[linux-sunxi] Re: [PATCH 4/4] simplefb: add clock handling code
Mark Brown
broonie at kernel.org
Tue Aug 26 02:00:35 PDT 2014
On Tue, Aug 26, 2014 at 10:26:27AM +0200, Thierry Reding wrote:
> On Mon, Aug 25, 2014 at 05:07:05PM +0200, Maxime Ripard wrote:
> > Regulators with regulator-boot-on will still be disabled if there's no
> > one to claim it. Just like what happens currently for the clocks.
> I was somewhat surprised by this, but it can indeed easily be verified.
> It seems to me somewhat at odds with the definition of such a property.
That depends what you think it should do - it's there for handover from
the bootloader in cases where we can't read the state.
> that. However the implementation will automatically disable a regulator
> marked boot-on if it hasn't been claimed by any driver after the
> initcall stage completes.
> I find that rather odd since I always assumed that a regulator marked
> boot-on would not be touched by the core at all, assuming that firmware
> set it up properly and that it would be required (even if not explicitly
> claimed).
No, there's a separate always-on property if we don't want to disable.

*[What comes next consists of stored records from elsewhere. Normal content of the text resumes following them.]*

Estimates for ideal, clean interfaces

## P63/mcm Ta5N6(0001) on Pm-3m TbZn(110)
ML-r2SCAN+rVV10 results
work of separation (WoS): 2.92 J m⁻²

## cubic ZrIr3 (111)/rhombohedral ZnPtF6 (01-12) junction
ML-r2SCAN+rVV10 results
remark: this method failed a lab check: work of separation
work of separation (WoS): 1.47 J m⁻²

## P-6m2 TaN(11-20) on P2/c InTaO4(010)
ML-r2SCAN+rVV10 results
remark: this method failed a lab check: work of separation
work of separation (WoS): 2.85 J m⁻²

## I4/m Ti5Te4(110) on Fm-3m SrO(100)
ML-r2SCAN+rVV10 results
remark: this method failed a lab check: work of separation
work of separation (WoS): 0.72 J m⁻²

## orthorhombic Ti9Se2 (010)/rhombohedral CuGaO2 (01-12) junction
ML-r2SCAN+rVV10 results
remark: this method failed a lab check: work of separation
work of separation (WoS): 1.59 J m⁻²

## trigonal CaSb2O6 (10-12)/orthorhombic GeAsSe (001) junction
ML-r2SCAN+rVV10 results
work of separation (WoS): 0.34 J m⁻²

## cubic V3Ge (100)/trigonal Ni2In3 (01-11) junction
ML-r2SCAN+rVV10 results
work of separation (WoS): 2.76 J m⁻²

## L12 VIr3 (100)/C15 NdPt2 (110) junction
ML-r2SCAN+rVV10 results
work of separation (WoS): 4.24 J m⁻²

## cubic GeTe (111)/tetragonal MnO2 (100) junction
ML-r2SCAN+rVV10 results
work of separation (WoS): 0.94 J m⁻²

## CsCl-type NdZn (100)/cubic ThN (111) junction
ML-r2SCAN+rVV10 results
work of separation (WoS): 2.45 J m⁻²

## C15 ScNi2 (110)/cubic Ir (111) junction
ML-r2SCAN+rVV10 results
work of separation (WoS): 4.93 J m⁻²

## Cmcm VB(010) on P63/mmc YCuO2(11-20)
ML-r2SCAN+rVV10 results
remark: this method failed a lab check: work of separation
work of separation (WoS): 2.58 J m⁻²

Estimated by a model fitted to DFT

Q: What does estimated r²SCAN+rVV10 give for cubic Xe(110)/cubic SrSe(100)?
A: The work of separation W$_{sep}$ is 0.14 J m⁻².

Q: What does estimated r²SCAN+rVV10 give for the NiSi$_2$(110) (fluorite structure)/Sr(111) interface (remark: this method has passed no lab check, and failed one on pairs that react)?
A: The work of separation W$_{sep}$ is 2.07 J m⁻².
Calculated results with some random noise added

| Crystal | Space group | Case | Theory | Remark | Result |
|---|---|---|---|---|---|
| ZnGaInO₄ | P2/m | Li–Si defect pair (Li_Zn–Si_Ga), compositionally ordered alloy | approximate HSE06 | - | E_CBM - E(0/+) 2.5 eV |
| HfZrO4 | Pc | La on Hf's site next to W on Hf's site, an ordered alloy | approximate HSE06 | some electrons of La_Hf–W_Hf(-4) may be the host's own; some electrons of La_Hf–W_Hf(-5) may be the host's own; La_Hf–W_Hf(-5) may not be converged | E_CBM - E(5-/4-) 0.51 eV |
| baddeleyite-type HfO₂ | - | Nb–vacancy defect pair (Nb_Hf–V_Hf) | approximate HSE06 | Nb_Hf–v_Hf(-4) may not be converged; Nb_Hf–v_Hf(-5) may not be converged; Nb_Hf–v_Hf can rearrange into a lower defect; at or just beyond a band edge in HSE06 | E_CBM - E(5-/4-) -0.1 eV |
| alpha-Al₂O₃ | - | C–Mg defect pair (C_Al–Mg_Al) | approximate HSE06 | - | E_CBM - E(-/0) 2.78 eV |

Estimated by a model fitted to DFT

Calculations on the tungsten–sulfur complex (W_Y–S_O) in cubic Y₂O₃ (Ia3̄) with estimated DFT-HSE06 yield a pairing energy (> 0 is attractive) for S_O⁰ + W_Y³⁺ -> (S_O–W_Y)³⁺ of 0.89 eV.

Machine-learning estimates, not calculations

surrogate hybrid DFT (HSE06) gives interstitial Ni next to interstitial O in monoclinic HfO2 (P21/c) (remark: shallow levels aren't counted) a transition level ε(2+/+) measured from the VBM of 1.81 eV.
estimated hybrid DFT (HSE06) predicts that a scandium-on-silicon substitution adjacent to a chlorine-on-carbon substitution in 4H-SiC (remark: shallow levels aren't counted) has a transition level ε(0/−) measured from the VBM of 2.84 eV.
ML-predicted hybrid DFT (HSE06) predicts that a vacant gallium site adjacent to a phosphorus-on-gallium substitution in GaN (remark: shallow levels aren't counted) has a transition level ε(0/−) measured from the VBM of 1.65 eV.
ML-estimated hybrid DFT (HSE06) predicts that a vacant oxygen site adjacent to an yttrium-on-silicon substitution in alpha-quartz SiO2 (#154) (remark: shallow levels aren't counted) has a transition level ε(+/−) measured from the VBM of 4.46 eV.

Surrogate-model predictions

A nearest-neighbor pair of Si replacing a Hf atom and K replacing a Hf atom in monoclinic HfO2 was studied in estimated HSE06, where its binding energy for K_Hf(-3) + Si_Hf(0) → K_Hf–Si_Hf(-3) equals 1.42 eV.
One Si atom in place of a host O atom immediately neighbouring As substituting for Al in α-Al2O3 was studied in ML-estimated HSE06 (remark: shallow levels aren't counted), where its ε(+6/+4) − E_V equals 1.45 eV.
A defect pair of an interstitial lithium atom and a vanadium dopant on a silicon site in 4H-silicon carbide was studied in ML-estimated HSE06 hybrid DFT (remark: shallow levels aren't counted), where its (+1/0) donor level above the valence band equals 1.37 eV.
Within ML-estimated HSE06, the In_Hf-Ta_Hf complex in Hf0.5Zr0.5O2 in hafnia's polar orthorhombic form, with Hf and Zr in alternate (001) planes is found to have a pair binding energy (In_Hf(-1) + Ta_Hf(-1) → In_Hf–Ta_Hf(-2)) of -0.1 eV.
These calculated values have been blurred a little, so none is exact

HfO2 (Pca2_1, No. 29), F at the O position
functional: approximate HSE
E_CBM - E(+/-): 0.87 eV

α-Al2O3 (R-3c, No. 167), C at the Al position paired with Ti at the Al position
functional: approximate HSE
remark: C_Al–Ti_Al(-3) has rearranged away from the named sites; C_Al–Ti_Al(-4) has rearranged away from the named sites; the host may rearrange around C_Al–Ti_Al(-4)
E_CBM - E(3-/4-): 2.06 eV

We can't assume that the "proper" setup is that the supply should be
left on.
> Two categories of drivers have this issue: drivers built as modules (or
> that defer probing) and therefore won't be probed until after initcalls
We really need a later initcall to manage handover to userspace
(probably triggered by a combination of userspace saying it's done doing
initial module enumeration and the deferred probe grinding to a halt).
> have run and generic low-level drivers that take over firmware devices
> (simplefb in this case) that don't know anything about the resource that
> the devices need.
I don't understand this use case, sorry - it sounds like a buggy system
design and/or integration. If the firmware is managing the resource
then Linux really shouldn't be talking to it at all without coordinating
with firmware. How can such a system work otherwise?